In $\vartriangle PQR$, $E$ and $F$ are points on the sides $PQ$ and $PR$ respectively. Verify $EF||QR,PQ = 1.28cm,PR = 2.56cm,PE = 0.18cm,PF = 0.36cm$

Answer 1

Hint: In such type of question the concept of basic proportionality is taken into consideration which states that if we draw a line from one side of a triangle to the other side of the triangle and it intersects at two different points then it divided the side in same ratios, using this theorem if we need to show that the side is parallel then in such case we will show that they have same ratio when two points are taken.
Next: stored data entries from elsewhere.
Within ωB97M-V//ωB97X-D3(BJ), gaseous SiCl3(NHMe) (name: trichloro(methylamino)silane) is found to have a contribution of nitrogen 2p atomic orbitals to the molecular orbital that loses an electron on vertical ionization of 72 %, a contribution of chlorine 3p atomic orbitals to the molecular orbital that loses an electron on vertical ionization of 11 %, a contribution of hydrogen 1s atomic orbitals to the molecular orbital that loses an electron on vertical ionization of 10 % and a root-mean-square (RMS) radius of the orbital from which the electron is removed in vertical ionization of 1.6 Å.
an O vacancy near the interface of Al2O3 on Al0.25Ga0.75N(0001) (2.7 Å into the amorphous Al2O3 from interface 1, the Ga face, (0001), of Al0.25Ga0.75N against Al2O3, total charge +1, reaction: H in the O vacancy → the vacancy + H on a nearby anion) was studied in HISS (remark: one path at one site in one model; not checked against measurements), where its forward reaction barrier equals 2.59 eV, its reverse barrier equals 0.33 eV and its reaction energy equals 2.26 eV.
Within transition-state theory on r2SCAN+rVV10 (no better than guessing on published processes), the initial uptake of (diisopropylamino)silane with no inhibitor on bare Cu(111) vs. methylated amorphous SiO₂ standing in for SiOCH, σ(Si-CH₃) = 2.8 nm⁻², σ(OH) = 1.4 nm⁻² (10 Pa precursor partial pressure) (remark: this method missed its lab check on sticking probabilities; first steps on ideal surfaces, not a film's selectivity; one patch of a glass that a learned potential made; the slab may have a lower form; this approach missed its lab check on selectivity; uptake on Cu(111) may be too high) is found to have a lg of the substrate-to-substrate uptake rate ratio, Cu(111) divided by SiOCH, T = 150 °C of 3.5, a lg of the substrate-to-substrate uptake rate ratio, Cu(111) divided by SiOCH, T = 250 °C of 4.1 and a lg of the substrate-to-substrate uptake rate ratio, Cu(111) divided by SiOCH, T = 350 °C of 4.6.
Within LAK, Hf₂Zn (I4/mmm) (DFT-r2SCAN optimised crystal structure) is found to have a specific Sharvin conductance, (001) plane of 0.373 ×10¹⁵ S/m², a specific Sharvin conductance, (100) plane of 0.637 ×10¹⁵ S/m², a specific Sharvin conductance, (110) plane of 0.645 ×10¹⁵ S/m², a specific Sharvin conductance, (101) plane of 0.625 ×10¹⁵ S/m² and a specific Sharvin conductance, (111) plane of 0.640 ×10¹⁵ S/m².
A C atom (in a molecule with no bond to the surface; bonded to 3 H and N; one of 2 alike) of intact adsorbed SiMe3(NMe2) on non-crystalline InGaZnO₄ carrying 6.9 OH per nm² of surface (areal coverage of 0.86 per square nanometer) was studied in r2SCAN on r2SCAN+rVV10 geometries (remark: one small patch, and a learned potential made the glass; the surface is metastable, as it has a lower form), where its Bader atomic charge q(C) in the electronic ground state equals 0.35 e, its C Bader charge (core-hole state, incl. hole charge) equals -0.77 e, its Bader electron gain ΔN of the adsorbate in response to core ionization (overestimates the transferred charge) equals 0.08 and its highest minus lowest initial-state C 1s core-level shift (CLS) among like atoms equals 0.12 eV.
NTi(553) surface (Fm-3m) (miscut from nitrogen-terminated (111), not reconstructed, second most favorable edge in PBEsol at the middle of the chemical potential range, most undercoordinated atom N with 2 neighbors, 0.33 N atoms per period above the bulk-plus-terrace count) was studied in r2SCAN+rVV10 on rescaled PBEsol geometries (remark: not checked against measurements; run without spin, though a magnetic state lies lower), where its WF equals 7.4 eV. Measurements on NTi (Fm-3m) find a work function of 4.7 eV.
Within PBEsol, vacancy-compensated Si-doped rocksalt Al₀.₆₇Sc₀.₃₃N (Si on 12.5% and vacancies on 4.17% of all cation sites) (zero stress, one Al₂₄Sc₁₆Si₆N₄₈ special quasirandom structure (SQS)) (remark: not checked against measurements) is found to have a lattice constant a of 4.196 Å.
the CH₂CO adsorbate on Mo(110) was studied in r2SCAN+rVV10//rev-vdW-DF2 (remark: the same calculation in rev-vdW-DF2 missed its lab check on binding energies), where its adsorption Gibbs free energy ΔG_ads(T, p) at T = 200 °C and p = 10 Pa, harmonic approximation equals -1.72 eV, its adsorption Gibbs free energy ΔG_ads(T, p) at T = 300 °C and p = 10 Pa, harmonic approximation equals -1.44 eV and its adsorption Gibbs free energy ΔG_ads(T, p) at T = 400 °C and p = 10 Pa, harmonic approximation equals -1.17 eV.
Within r2SCAN+rVV10, tetragonal (P42/nmc) HfO2 with P on 12.5% of the cation sites and compensating vacancies on 3.12% of the cation sites (stress-free, one quasi-random Hf27P4O64 cell) (remark: this method missed its lab check; the tetragonal cell is distorted, and is tetragonal only on average) is found to have a mean static relative permittivity at constant strain of 27.2, a lowest principal clamped static permittivity ε^S of 17.6, an intermediate principal clamped static permittivity ε^S of 27.8 and a maximum principal value of the clamped static dielectric tensor (constant strain) of 36.2.
MoOF4 adsorbed on non-crystalline Ta₂O₅ with 4.7 surface OH groups per square nanometer (in-plane cell area 1.27 nm²) was studied in rev-vdW-DF2//r2SCAN+rVV10 (remark: not checked against measurements; includes a surface proton's move; one patch of a glass that a learned potential made; the slab has a lower form), where its adsorption energy of the intact molecule, negative when bound equals -1.54 eV.
gaseous PH2(OiPr) (name: isopropoxyphosphine) was studied in r2SCAN-D4//ωB97X-D3(BJ) (remark: not checked against measurements), where its VIE equals 9.45 eV and its adiabatic ionization potential equals 8.32 eV.
CO on bare low-quartz SiO₂(0001) with siloxane bridges (molecular adsorbate, areal density 0.70 nm⁻²) was studied in RPBE-D3//r2SCAN+rVV10 (remark: not checked against measurements), where its energy of adsorption, negative when adsorption is favorable equals -0.15 eV.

Complete step-by-step answer:
Let us consider a triangle, $E$ and $F$ be the point on the sides of the triangle as shown in the below figure

Now, as discussed we need to show that the ratio is same as shown below
$\Rightarrow$$\dfrac{{PE}}{{EQ}} = \dfrac{{PF}}{{FR}}$
And we need to have the length of the above
Let us first consider the side $PQ$
$\Rightarrow$$PQ = PE + ER$
It is given that $PQ = 1.28cm$ and $PE = 0.18cm$
Substituting the values we get
$\Rightarrow$$EQ = 1.28 - 0.18 = 1.10cm$
Now, we can determine the ration for the side $PQ$
$\Rightarrow$$\dfrac{{PE}}{{EQ}} = \dfrac{{0.18}}{{0.10}} = 0.16$
Now, let us consider the other side of the triangle $PR$
$PR = PF + FR$
Substituting the value, we get
$\Rightarrow$$FR = PR - PF = 2.56 - 0.36 = 2.20cm$
Now, we need to determine the ratio of the side $PR$
$\Rightarrow$$\dfrac{{PF}}{{FR}} = \dfrac{{0.36}}{{2.20}} = 0.16$
Hence, they both have the same ratio
$\Rightarrow$$\dfrac{{PE}}{{EQ}} = \dfrac{{PF}}{{FR}} = 0.16$
Hence, by the proportionality theorem we can say that $EF||QR$.

Note: If the side of a triangle is divide in two parts as in the above question we represent the side of a triangle by the sum of two lines as shown in the diagram $PQ = PE + ER$ and we have have information of length of $PQ$ and $PF$ then in such case we can determine the length of the side for which we don’t have any information.